DAVID LEARMOUNT / LONDON

Organisation to launch plan at ATC providers meeting

Eurocontrol is to launch a strategic safety action plan at a meeting of top executives from its member states' air traffic service providers in Brussels on 17 February.

The aim is to kick start programmes to tackle safety priorities, including a Europe-wide shortage of air traffic controllers, the need to correct measurable differences in national air traffic management (ATM) standards and practices, and concerns over runway incursions.

Eurocontrol has drawn up a roadmap of objectives to maintain safety standards as airspace grows ever more congested and the continent progresses towards the Single European Sky. The organisation says it wants to ensure there is "an understanding that the status quo is not an option, improvements are needed, and speed is vital", hence the meeting that it describes as "the European strategic safety action plan launch event".

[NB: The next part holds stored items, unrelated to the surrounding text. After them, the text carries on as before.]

{"formula": "cubic InMn4Nb", "sg": "F-43m, No. 216", "xc": "DFT (PBEsol)", "electronic density of states near the Fermi level (within about 0.4 eV) [states/eV per atom]": 1.157, "near-EF spin polarization [%]": 34.26, "largest atomic spin magnetic moment [μ_B]": 0.833}
{"formula": "trigonal AlCo2Si2", "sg": "P-3m1, No. 164", "case": "Li-on-Co substitution, 1 of 12 replaced", "xc": "r2SCAN-L", "electronic density of states near the Fermi level (within about 0.4 eV) [states/eV per atom]": 0.289}
{"formula": "tetragonal Al4GaAg3Sr2", "sg": "P-4m2, No. 115", "xc": "DFT (PBEsol)", "electronic density of states near the Fermi level (within about 0.4 eV) [states/eV per atom]": 0.461, "Hill shear modulus [GPa]": 26.07, "Young's modulus (Voigt–Reuss–Hill average) [GPa]": 69.10, "elastic stiffness constant C11 [GPa]": 105.2, "elastic stiffness constant C12 [GPa]": 31.08, "elastic stiffness constant C13 [GPa]": 57.66}
{"formula": "B2 RuTi", "sg": "Pm-3m, No. 221", "xc": "DFT-LDA", "electronic density of states near the Fermi level (within about 0.4 eV) [states/eV per atom]": 0.308}
{"formula": "tetragonal GaPd4Ba2Sb3", "sg": "P-4m2, No. 115", "xc": "r2SCAN+SOC", "electronic density of states near the Fermi level (within about 0.4 eV) [states/eV per atom]": 0.523}
{"formula": "orthorhombic Ti3HfC2N2", "sg": "Pmmm, No. 47", "case": "neutral vacant N site (next to 2 Hf and 4 Ti), supercell size: 32 atoms", "xc": "rev-vdW-DF2", "electronic density of states near the Fermi level (within about 0.4 eV) [states/eV per atom]": 0.290}
{"formula": "tetragonal Co2LaBP", "sg": "I4mm, No. 107", "case": "neutral antisite P on the B sublattice, supercell size: 25 atoms", "xc": "AM05", "electronic density of states near the Fermi level (within about 0.4 eV) [states/eV per atom]": 0.693}
{"formula": "trigonal TiTa2C3", "sg": "P-3m1, No. 164", "case": "neutral vacant C site (site 3 of 4), supercell size: 48 atoms", "xc": "DFT (r2SCAN)", "electronic density of states near the Fermi level (within about 0.4 eV) [states/eV per atom]": 0.298}
{"formula": "tetragonal CoCrV2", "sg": "P4/mmm, No. 123", "xc": "r2SCAN+rVV10", "remark": "doubtful", "electronic density of states near the Fermi level (within about 0.4 eV) [states/eV per atom]": 0.761, "near-EF spin polarization [%]": 61.17, "largest atomic spin magnetic moment [μ_B]": 1.261}
{"formula": "Sc6As2Te3Se", "sg": "C2/m", "case": "neutral Sc vacancy (next to 1 As, 2 Se and 3 Te), 36-atom cell", "xc": "HSEsol", "electronic density of states near the Fermi level (within about 0.4 eV) [states/eV per atom]": 0.367}
{"formula": "orthorhombic ZnPd3Ca4", "sg": "Pmm2, No. 25", "xc": "DFT (PBEsol)", "electronic density of states near the Fermi level (within about 0.4 eV) [states/eV per atom]": 0.464}
{"formula": "hexagonal InZr4SiC2", "sg": "P-6m2, No. 187", "case": "neutral antisite Si on the In sublattice, supercell size: 32 atoms", "xc": "r2SCAN+D3(BJ)-ATM", "electronic density of states near the Fermi level (within about 0.4 eV) [states/eV per atom]": 0.336}
{"formula": "triclinic Pb2SnSi3C4Ge2", "sg": "P1, No. 1", "xc": "DFT (r2SCAN)", "electronic density of states near the Fermi level (within about 0.4 eV) [states/eV per atom]": 0.250, "enthalpy of mixing ΔH_mix from the Cm end members Sn3Si3C4Ge2 and Pb3Si3C4Ge2 [meV per atom]": -9.326}
{"formula": "triclinic GaAg2PdF6", "sg": "P-1, No. 2", "xc": "DFT (r2SCAN)", "remark": "doubtful: the average over energy may be far from the value at the Fermi level itself, and can even change the other way", "electronic density of states near the Fermi level (within about 0.4 eV) [states/eV per atom]": 0.271}
{"formula": "cubic ZnCoZrSc", "sg": "F-43m, No. 216", "case": "Hf-on-Zr substitution, 25% Hf doping", "xc": "DFT (r2SCAN)", "electronic density of states near the Fermi level (within about 0.4 eV) [states/eV per atom]": 0.695}
{"formula": "monoclinic Mo2NbTa4C7", "sg": "Cm, No. 8", "case": "neutral antisite Mo on the Ta sublattice (site 3 of 4), supercell size: 42 atoms", "xc": "hybrid DFT (HSE06)", "electronic density of states near the Fermi level (within about 0.4 eV) [states/eV per atom]": 0.287}
{"formula": "tetragonal GaIr2Ta", "sg": "P4/mmm, No. 123", "case": "neutral H interstitial, supercell size: 32 atoms", "xc": "DFT (PBEsol)", "electronic density of states near the Fermi level (within about 0.4 eV) [states/eV per atom]": 0.365}
{"formula": "tetragonal Al4Cu3PdLa2", "sg": "P-4m2, No. 115", "xc": "DFT (PBEsol)", "electronic density of states near the Fermi level (within about 0.4 eV) [states/eV per atom]": 0.660}
{"formula": "tetragonal PtCoW2", "sg": "I4/mmm, No. 139", "xc": "DFT (r2SCAN)", "electronic density of states near the Fermi level (within about 0.4 eV) [states/eV per atom]": 0.662}
{"formula": "NpP", "sg": "Fm-3m", "case": "Nb substituting for Np, 1 in 16", "xc": "DFT (PBEsol)", "electronic density of states near the Fermi level (within about 0.4 eV) [states/eV per atom]": 2.768, "near-EF spin polarization [%]": 82.29, "net magnetic moment of the simulation cell (spin only) [μ_B]": 53.06, "largest atomic spin magnetic moment [μ_B]": 3.128}
{"formula": "D024 TiPd3", "sg": "P63/mmc", "case": "Mo substituting for Ti (site 2 of 2), 1 in 12", "xc": "hybrid DFT (HSE06)", "remark": "doubtful: a missing or small moment may come from starting with too little spin, or none", "electronic density of states near the Fermi level (within about 0.4 eV) [states/eV per atom]": 0.405}
{"formula": "cubic SnNi2Yb", "sg": "Pm-3m, No. 221", "xc": "DFT (PBEsol)", "remark": "doubtful: the average over energy may be far from the value at the Fermi level itself, and can even change the other way", "electronic density of states near the Fermi level (within about 0.4 eV) [states/eV per atom]": 3.555}
{"formula": "orthorhombic NiZr2Si3", "sg": "Fmmm, No. 69", "xc": "HSE12s+SOC", "electronic density of states near the Fermi level (within about 0.4 eV) [states/eV per atom]": 0.207}
{"formula": "Zr2GaN", "sg": "R3m", "case": "neutral Zr vacancy (site 1 of 2), 28-atom cell", "xc": "DFT (PBEsol)", "electronic density of states near the Fermi level (within about 0.4 eV) [states/eV per atom]": 0.412}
Computed values

When SiC (P63mc) is measured, the formation enthalpy is -65.2 kJ/mol (6H, 298 K). 6H-SiC (started as P63mc) was studied in WC, where its formation enthalpy equals -0.27 eV per atom.

Within GGA-PBEsol, BaCaAs [I4/mmm] (remark: doubtful: it includes the strain energy of another functional's geometry) is found to have a formation enthalpy of -0.80 eV per atom.

SnZnSeTe [Pm] was studied in LDA (remark: doubtful: it includes the strain energy of another functional's geometry), where its formation enthalpy equals -0.27 eV per atom.

Within revPBE, Li4CuFeO4 [P2/m] (remark: doubtful: it includes the strain energy of another functional's geometry) is found to have a formation enthalpy of -1.26 eV per atom.

Sn2SSe [R-3m] was studied in MS2 (remark: doubtful: it includes the strain energy of another functional's geometry), where its formation enthalpy equals -0.39 eV per atom.

LiAg2Ga [Fm-3m] was studied in PET-MAD-S 1.6 (machine-learned potential), where its formation enthalpy equals -0.20 eV per atom.

LaCrSn4 [Pmma] was studied in GGA-PBE, where its formation enthalpy equals -0.20 eV per atom.

Within SCAN, SrZrCO [P3m1] (remark: doubtful: it includes the strain energy of another functional's geometry) is found to have a formation enthalpy of -1.65 eV per atom.

Within MACE-MPA-0 (machine-learned potential), orthorhombic SrSnO3 [Pnma] is found to have a formation enthalpy of -2.38 eV per atom.

Within r²SCAN, ZrTi3Si8 [Pmm2] (remark: doubtful: it includes the strain energy of another functional's geometry) is found to have a formation enthalpy of -0.56 eV per atom.

Ti2MoCo [P2/m] was studied in GGA-PBE, where its formation enthalpy equals -0.08 eV per atom.

Pt2SSe3 [P3m1] was studied in PET-OMAD-S (machine-learned potential) (remark: doubtful: it includes the strain energy of another functional's geometry), where its formation enthalpy equals -0.41 eV per atom.

Sb4SeTe5 [P1] was studied in LDA, where its formation enthalpy equals -0.13 eV per atom.

Within GGA-PBE, MnFe2Ni3 [P4/mmm] is found to have a formation enthalpy of -0.02 eV per atom.

Within GGA-PBE, MgV4Ge11 [P4mm] is found to have a formation enthalpy of 0.19 eV per atom.

SrCa [Pmma] was studied in PET-OMat-S (machine-learned potential), where its formation enthalpy equals 0.02 eV per atom.

RbLiTa2O6 [P4/mmm] was studied in GGA-PBE (remark: doubtful: it includes the strain energy of another functional's geometry), where its formation enthalpy equals -2.65 eV per atom.

Within PET-MAD-S 1.6 (machine-learned potential), Zn2PbP2 [P-4m2] is found to have a formation enthalpy of 0.06 eV per atom.

RbNaO8I2 [R-3m] was studied in GGA-PBE (remark: doubtful: it includes the strain energy of another functional's geometry), where its formation enthalpy equals -0.63 eV per atom.

Within GGA-PBE, In3Ga2AlN6 [P3m1] (remark: doubtful: it includes the strain energy of another functional's geometry) is found to have a formation enthalpy of -0.35 eV per atom.

TiVC2 [Fd-3m] was studied in GGA-PBE, where its formation enthalpy equals -0.68 eV per atom.

ErCoCuB2 [I-4m2] was studied in GGA-PBEsol, where its formation enthalpy equals -0.27 eV per atom.

Pb2LaNbO6 [Fm-3m] was studied in r²SCAN (remark: doubtful: it includes the strain energy of another functional's geometry), where its formation enthalpy equals -2.28 eV per atom.

Within PET-OMat-S (machine-learned potential), KSn2Br5 [I4/mcm] is found to have a formation enthalpy of -1.17 eV per atom.

Within PBE+D3(BJ), WNbS2Se2 [P3m1] is found to have a formation enthalpy of -0.86 eV per atom.

Within GGA-PBEsol, AuIn8Sb [C222] is found to have a formation enthalpy of -0.04 eV per atom.

Bi4Se3Te3 [Pm] was studied in GGA-PBE (remark: doubtful: it includes the strain energy of another functional's geometry), where its formation enthalpy equals -0.25 eV per atom.

When AlN (hexagonal, P63mc) is measured, the formation enthalpy is -318.6 kJ/mol. AlN [F-43m] was studied in LDA, where its formation enthalpy equals -1.67 eV per atom.

Experimentally, CuSO4 (chalcocyanite, Pnma) has a formation enthalpy of -771.4 kJ/mol (298.15 K). CuSO4 [F-43m] was studied in WC, where its formation enthalpy equals -0.79 eV per atom.

Within LDA, TaMoS4 [P-6m2] (remark: doubtful: it includes the strain energy of another functional's geometry) is found to have a formation enthalpy of -1.14 eV per atom.

Within SCAN, RuNi5Cu2Al8 [Cmmm] (remark: doubtful: it includes the strain energy of another functional's geometry) is found to have a formation enthalpy of -0.70 eV per atom.

PbCuOF [P4/nmm] was studied in SevenNet-l3i5 (machine-learned potential) (remark: doubtful: it relaxed to a cell whose proportions differ from the given one's by over 8%), where its formation enthalpy equals -1.03 eV per atom.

Within PBE0, SrCaHf2O6 in Imm2, #44 is found to have a computed direct gap E_g^dir of 6.51 eV, a ρ_calc of 7.26 g/cm³ and an E_compound − E_competing phases of 20 meV atom⁻¹.
Within HSE06 hybrid DFT, BaLa2O4 in R-3m is found to have a computed direct gap E_g^dir of 4.64 eV.
Within HSE06 hybrid DFT, Cs2AgGaBr6 in P2_1/m, #11 is found to have a computed direct gap E_g^dir of 3.25 eV.
cubic SrF2 in Fm-3m, #225 was studied in HSE06 hybrid DFT, where its computed direct gap E_g^dir equals 9.19 eV.
BaAl2Se4 in P4/nbm, #125 was studied in HSE06 hybrid DFT, where its computed direct gap E_g^dir equals 4.08 eV.
Fr3SnBr5 in P6_3/mcm, #193 was studied in HSE06 hybrid DFT, where its computed direct gap E_g^dir equals 3.37 eV.
Within BEEF-vdW, ZnBe2N2 in Immm, #71 is found to have a computed direct gap E_g^dir of 2.15 eV.
Li3H(NH2)2 in C2, #5 was studied in HSE06 hybrid DFT, where its computed direct gap E_g^dir equals 5.69 eV, its ρ_calc equals 1.06 g/cm³ and its E_compound − E_competing phases equals 48 meV atom⁻¹.
Zr3ON2S2 in R-3m, #166 was studied in HSE06 hybrid DFT, where its computed direct gap E_g^dir equals 2.79 eV.
Within r2SCAN meta-GGA, 2H delafossite AgInO2 is found to have a computed direct gap E_g^dir of 1.48 eV. When AgInO2 (3-layer polytype, R-3m) is measured, the smallest direct gap is 3.0 eV (powder, diffuse reflectance).
Within HSE06 hybrid DFT, Rb5KO3 in Amm2, #38 is found to have a computed direct gap E_g^dir of 3.03 eV.
Within HSE06 hybrid DFT, Tl2PbCdSe4 in I-42m, #121 is found to have a computed direct gap E_g^dir of 0.80 eV.
Within HSE06 hybrid DFT, r-BS in R-3m, #166 is found to have a computed direct gap E_g^dir of 4.37 eV.
V(OH)2 in P-3m1, #164 was studied in r2SCAN meta-GGA, where its computed direct gap E_g^dir equals 1.34 eV.
Na2CdTe2 in P-4m2, #115 was studied in HSEsol, where its computed direct gap E_g^dir equals 2.10 eV and its ρ_calc equals 4.02 g/cm³.
Tl2CO3 in R32, #155 was studied in HSE06 hybrid DFT, where its computed direct gap E_g^dir equals 4.08 eV.
RbSnIBr2 in P4/mbm was studied in HSE06 hybrid DFT, where its computed direct gap E_g^dir equals 0.85 eV.
Within r2SCAN meta-GGA, VSe in P6_3/mmc, #194 is found to have a computed direct gap E_g^dir of 1.44 eV.
Mg2FeH5 in I4/mmm, #139 was studied in HSE06 hybrid DFT, where its computed direct gap E_g^dir equals 2.30 eV.
SrGe2S5 in Cm was studied in HSE06 hybrid DFT, where its computed direct gap E_g^dir equals 3.56 eV.
CrVO5 in Pmn21 was studied in r²SCAN+rVV10, where its computed direct gap E_g^dir equals 1.78 eV.
O3-type NaCrO2 was studied in HSE06 hybrid DFT, where its computed direct gap E_g^dir equals 4.94 eV and its ρ_calc equals 4.38 g/cm³.
Within HSE06 hybrid DFT, IrTeI in C2/m, #12 is found to have a computed direct gap E_g^dir of 1.48 eV and a bandgap calculated with spin–orbit coupling (SOC) of 1.27 eV.
Within HSE06 hybrid DFT, TlGaMo2O8 in P-3m1, #164 is found to have a computed direct gap E_g^dir of 5.35 eV.
Within r2SCAN meta-GGA, Li2MnReO6 in R3, #146 is found to have a computed direct gap E_g^dir of 0.36 eV.
Cs3Na3Sb2 in P-4m2 was studied in HSE06 hybrid DFT, where its computed direct gap E_g^dir equals 0.93 eV.
Cs3NbS4 in Pnma was studied in r²SCAN+rVV10, where its computed direct gap E_g^dir equals 2.90 eV.
Within HSEsol, cubic Li3Bi in Fm-3m is found to have a computed direct gap E_g^dir of 1.74 eV, a bandgap calculated with spin–orbit coupling (SOC) of 0.22 eV, a ρ_calc of 5.24 g/cm³ and an E_compound − E_competing phases of -78 meV atom⁻¹. In the lab, it shows a band gap of 0.7 eV (thermal gap) and a density of 5.03 g/cm³ (cubic, X-ray).
FrF in Pm-3m, #221 was studied in r²SCAN+U, where its computed direct gap E_g^dir equals 6.02 eV.
Mn2FeMoO6 in R3, #146 was studied in HSE06 hybrid DFT, where its computed direct gap E_g^dir equals 1.08 eV.
Na3HoCl6 in P2_1/c, #14 was studied in HSE06 hybrid DFT (remark: 4f levels left out), where its computed direct gap E_g^dir equals 6.81 eV.
BaAuI3 in P4/nmm was studied in HSE06 hybrid DFT, where its computed direct gap E_g^dir equals 3.57 eV, its ρ_calc equals 4.98 g/cm³ and its E_compound − E_competing phases equals 46 meV atom⁻¹.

Its high-level European Action Group for Aviation Safety (AGAS), assembled after the July 2002 fatal mid-air collision between a Bashkirian Airlines Tupolev Tu-154 and a DHL Airways Boeing 757 over southern Germany, was given the task of accelerating an existing programme to identify the safety priorities for future European ATM, and to draft action plans. Although Eurocontrol tacitly admits that a few of the more complex action programmes are more evolutionary than revolutionary, the AGAS name was no accident - it is an action group, not a working group, it says.

When they meet at Eurocontrol's Brussels headquarters next month, the leaders of "all stakeholders in European ATM" will take part in a day of presentations and "brainstorming" to examine the "action plan for ATM safety in Europe", led by Eurocontrol director general Victor Aguado, director of ATM programmes George Paulson and moderated by Flight International. Human factors guru and industrial psychologist Professor James Reason will be putting the wider context for challenges in a human-centred industry.The main priorities for action include safety related human resources in ATM; incident reporting and data sharing systems; resolution of airborne collision avoidance practices, the weaknesses of which were shown up by the accident over Germany; Eurocontrol safety regulatory requirements; runways and runway safety; and safety research and development.